Re: [PATCH 0/3] vmsplice: make vmsplice a trivial wrapper for preadv2/pwritev2

From: David Laight

Date: Fri Jun 05 2026 - 08:27:00 EST

On Fri, 5 Jun 2026 11:43:45 +0200
Stefan Metzmacher <metze@xxxxxxxxx> wrote:

> Hi Linus,
>
> >> Am I understanding correctly that this will completely break zerocopy
> >> sendfile?
> >
> > Very much, yes.
> >
> > And it's worth making it very very clear that ABSOLUTELY NONE of the
> > recent big security bugs were in splice.
> >
> > They were all in the networking and crypto code that just didn't deal
> > with shared data correctly.
> >
> > So in that sense, it's a bit sad to discuss castrating splice.
> >
> > But it's probably still the right thing to at least try.
> >
> > I've seen very impressive benchmark numbers over the years, but
> > they've often smelled more like benchmarketing than actual real work.
> >
> > There's also a real possibility that a lot of the sendfile / splice
> > advantage has little to do with zero-copy, and more to do with the
> > cost of mapping and maintaining buffers in user space.
> >
> > If you are sending file data using plain reads and writes, it's not
> > just the "copy from user space to socket data structures".
> >
> > There's also the cost of populating user space in the first place:
> > page faults for mmap made *that* historical copy avoidance basically a
> > fairy tale.
> >
> > And not using mmap means that you have the cost of double caching in
> > the kernel _and_ user space etc.
> >
> > So sendfile() as a concept (whether you use combinations of splice()
> > system calls or the sendfile system call itsefl) isn't necessarily
> > only about the zero-copy, it's really also about avoiding the user
> > space memory management.
>
> I don't think so. Ok, maybe for webservers just serving tiny
> html files, that's true. But for me with Samba it's really the
> copy_to/from_iter() that is the major factor.

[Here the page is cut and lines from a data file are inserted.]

Calculated properties

Formula & Symmetry & Case & Method & Remark & Result & measured \\
\hline
molybdenum dichloride dioxide & - & substitutional F impurity at the O site (site 2 of 2) in a sheet, 1 in 8 & HSEsol & - & calculated largest energy gap near the Fermi level 1.532 eV; calculated electronic gap between occupied and empty levels 1.532 eV; total spin moment per cell 1 μ_B & - \\
hexagonal Ni$_6$Zn$_2$Ge (10$\bar{1}$0) surface & P$\bar{6}$2m & 17.6 Å film & PET-OMat-S (machine-learned potential) & - & surface energy γ 1.70 J m⁻² & - \\
orthorhombic Hf$_2$TiMoN$_2$ & Amm2 & - & HSE & - & D(E) averaged from about 0.4 eV below to about 0.4 eV above E$_F$ 0.348 states/eV per atom & - \\
trigonal Mg$_3$RuZn$_8$ & P3m1 & substitutional Cu impurity at the Mg site (next to 1 Mg, 3 Ru and 12 Zn), 1 in 9 & WC & - & D(E) averaged from about 0.4 eV below to about 0.4 eV above E$_F$ 0.247 states/eV per atom & - \\
tetragonal MgZnSi$_2$N$_4$ & I$\bar{4}$ & - & PET-OMat-S+D3(BJ) (machine-learned potential) & - & enthalpy of mixing ΔH$_{mix}$ from the I$\bar{4}$2d end members ZnSiN$_2$ and MgSiN$_2$ -4.872 meV/atom & - \\
Pd2In3 & P-3m1 & - & vdW-DF & doubtful & D(E) averaged from about 0.4 eV below to about 0.4 eV above E$_F$ 0.333 states/eV per atom & - \\
B2 PdCu & Pm-3m & - & GGA-PBEsol & - & atomic volume 13.0 Å3/atom & volume 13.34 Å³/atom (diffraction) \\
rhombohedral VP$_2$S$_6$ & R3 & - & sX-LDA & - & net magnetic moment μ 0.11 μ_B/atom & - \\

First-principles data

[r2SCANh] K4Ca4As3P in No. 107: calculated band gap = 2.38 eV
[HSE06] W6CoRh5 in No. 1: calculated band gap = 0.00 eV
[HSE06] Pb5SSe4(001) in No. 87, 12.1-Å-thick slab: calculated band gap = 1.70 eV
[TPSS] Mg2Zr2Zn in No. 139: calculated band gap = 0.00 eV
[HSE06] Sc6Au5Ag(010) in No. 65, 21.5-Å-thick slab: calculated band gap = 0.00 eV
[HSE06] ZrTiPt2Si2(010) in No. 26, 7.4-Å-thick slab: calculated band gap = 0.00 eV
[LDA] aluminum oxide chloride in No. 29: calculated band gap = 3.90 eV
[PBEsol+DMFT] Mn2CoZn(110) in No. 216, 8.0-Å-thick slab: calculated band gap = 0.00 eV
[r2SCAN] HoAu2In(110) in No. 225, 4.9-Å-thick slab: calculated band gap = 0.00 eV
[TASK] Ca2CrN3(100) in No. 2, 4.7-Å-thick slab: calculated band gap = 0.96 eV
[MGGAC] Sc3In3Sb2Te4 in No. 2: calculated band gap = 0.00 eV
[HSE06] SrNbIr in No. 129: calculated band gap = 0.00 eV
[HISS] Ba3La6Co2Cu in No. 162: calculated band gap = 0.00 eV
[HSE06] In2Ga2Al2N3AsP2 in No. 1: calculated band gap = 0.00 eV
[r2SCAN] Co2NiCu(11-20) in No. 156, 7.4-Å-thick slab: calculated band gap = 0.00 eV
[rev-vdW-DF2] InGaPSb in No. 25: calculated band gap = 0.00 eV
[HSE06] L12 Pd3Cu(111), 11.0-Å-thick slab: calculated band gap = 0.00 eV
[PBEsol] CaMgYZn(110) in No. 99, 7.6-Å-thick slab: calculated band gap = 0.00 eV
[HSE12s+SOC] NbAuSe2 in P63/mmc, (11-20) surface, 8.5 Å film: calculated band gap = 0.00 eV
[HISS] Mg5Pd4Ni in No. 123: calculated band gap = 0.00 eV
[PBEsol] Zr2CuZn6 in No. 164: calculated band gap = 0.00 eV
[HISS] ScCuOS in No. 129: calculated band gap = 3.23 eV
[HSE06] HfTiV3Mo2 in No. 12: calculated band gap = 0.00 eV
[HSEsol] KCrOsO6(11-20) in No. 149, 7.6-Å-thick slab (remark: not the ground state): calculated band gap = 0.90 eV
[r2SCAN+rVV10] Hf3Cu(110) in No. 123, 11.0-Å-thick slab: calculated band gap = 0.00 eV
[PBEsol] Pd2B(110) in No. 58, 6.9-Å-thick slab: calculated band gap = 0.00 eV
[HSE06] MnPd2In(110) in No. 225, 8.9-Å-thick slab: calculated band gap = 0.00 eV
[HSE06] NbRuAu in No. 63: calculated band gap = 0.00 eV
[HSE06] Ti4CuBi2(101) in No. 140, 8.7-Å-thick slab: calculated band gap = 0.00 eV
[rMS-RPBEl] Zr3Se in No. 82: calculated band gap = 0.00 eV
[r2SCAN+rVV10] ZrWSi in Pnma, (100) surface, 10.4 Å film: calculated band gap = 0.00 eV
[HSE06] Rb4KF5(100) in No. 139, 7.9-Å-thick slab: calculated band gap = 6.08 eV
Computed values

formula  space group  case  functional  remark  result
CdSnAsSb  R3m  -  optB86b-vdW  doubtful: it includes the strain energy of another functional's geometry  E_form -0.02 eV/atom
Y₃Sc₂In₂N₇  R3m  titanium-on-yttrium substitution (TiY) (site 1 of 3), 1 in 9  r2SCAN+D3(BJ)-ATM  -  substitution energy 0.85 eV
CaCdPH  P6₃mc  -  PET-MAD-S 1.6 (machine-learned potential)  -  G_VRH 35.76 GPa; VRH-averaged elastic modulus E 87.26 GPa; C11 109.7 GPa; C12 33.62 GPa; C13 29.52 GPa; C33 72.94 GPa
ordered Ta₀.₅Nb₀.₅W₃  Imm2  -  SevenNet-l3i5 (machine-learned potential)  -  E_form -0.08 eV/atom
PtBr₂I₂  C2/m  tellurium-on-bromine substitution (TeBr), 1 in 10  HSE06+D3(BJ)  -  calculated max. energy gap near EF 0.373 eV; calculated highest occupied to lowest unoccupied eigenvalue gap 0.373 eV; cell spin magnetic moment 1 μ_B; largest on-site spin moment 0.484 μ_B
In₅Ge  -  (010) thin film, about 8 Å thick, with Sn for the outermost In  DFT-HSE06  doubtful  electronic DOS in a window of about ±0.2 eV centered on the Fermi energy 0.380 states/eV per atom
RuNiSi  -  (001) thin film, about 10 Å thick (on the ordered crystal's own axes), with Ir for the outermost Ni  optB88-vdW  -  electronic DOS in a window of about ±0.2 eV centered on the Fermi energy 0.896 states/eV per atom
Ca3AsP2  P-62m  Ga substituting for As, 1 in 6  DFT-PBEsol  doubtful: the moment doesn't fit the electron count, so bands are partly filled on this k-mesh  cell spin magnetic moment 1.75 μ_B; largest on-site spin moment 0.256 μ_B
MAX-phase Ti₂GaN  -  indium-on-titanium substitution (InTi), 2.78% In  r2SCAN+D3(BJ)-ATM  -  electronic DOS in a window of about ±0.4 eV centered on the Fermi energy 0.410 states/eV per atom
Sr2MgAu4Si3  P-4m2  -  DFT-HSE06  -  electronic DOS in a window of about ±0.4 eV centered on the Fermi energy 0.317 states/eV per atom
CsSrN₉  C2/c  neutral strontium monovacancy (VSr), 44-atom cell  DFT-r2SCAN  -  cell spin magnetic moment 2 μ_B; largest on-site spin moment 0.178 μ_B
TiO₂-II  Pbcn  calcium-on-titanium substitution (CaTi), 1 in 8  DFT-PBEsol  -  substitution energy 5.52 eV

Computed values

Compound & Case & Theory & Remark & Segregation energy ΔE$_{seg}$ from a bulk Rh substitutional site (negative if bound) [eV] \\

Is that copy also doing the ip checksum?
I really can't tell from the code (it does sometimes, even for tcp).
But I can't help feeling that optimisation is well past its sell by date.

-- David

>
> We can use io_uring with IOSQE_ASYNC in order to offload
> the memcpy cpu wasting to different cores, but it's still
> wasting a lot of resources.
>
> For the case of filesystem => socket, we can use
> IORING_OP_SENDMSG_ZC and that at least removes the
> copy_from_iter() in the sendmsg path, but the
> IORING_OP_READV of buffers in the sizes up to 8MBytes
> is wasting cpu in copy_to_iter().
>
> For the case with smbdirect and RDMA offload with 2x200GBit/s links
> changes from only ~33GBytes/s are used (and the server cpu even if using multiple cores)
> is the limit. Without the memcpy waste ~46GByte/s is easily reached
> and the limit is just the network link.
>
> Maybe another solution could be having a version of
> copy_to/from_iter that uses async_memcpy(), but didn't
> have the time to experiment with that yet. Maybe a new flag
> to preadv2/pwritev2 could control that, so that the
> application can decide what's better.
>
> But without an alternative please don't kill splice.
>
> A lot of people are frustrated because they bought hardware
> that is able to handle a lot of throughput, but
> e.g. with the default of smb over tcp they get no
> higher than 3.5GByte/s on a 100GBit/s link that's able
> to handle ~11GBytes/s. And io_uring and splice are
> a key factor to fix that.
>
> Thanks!
> metze
>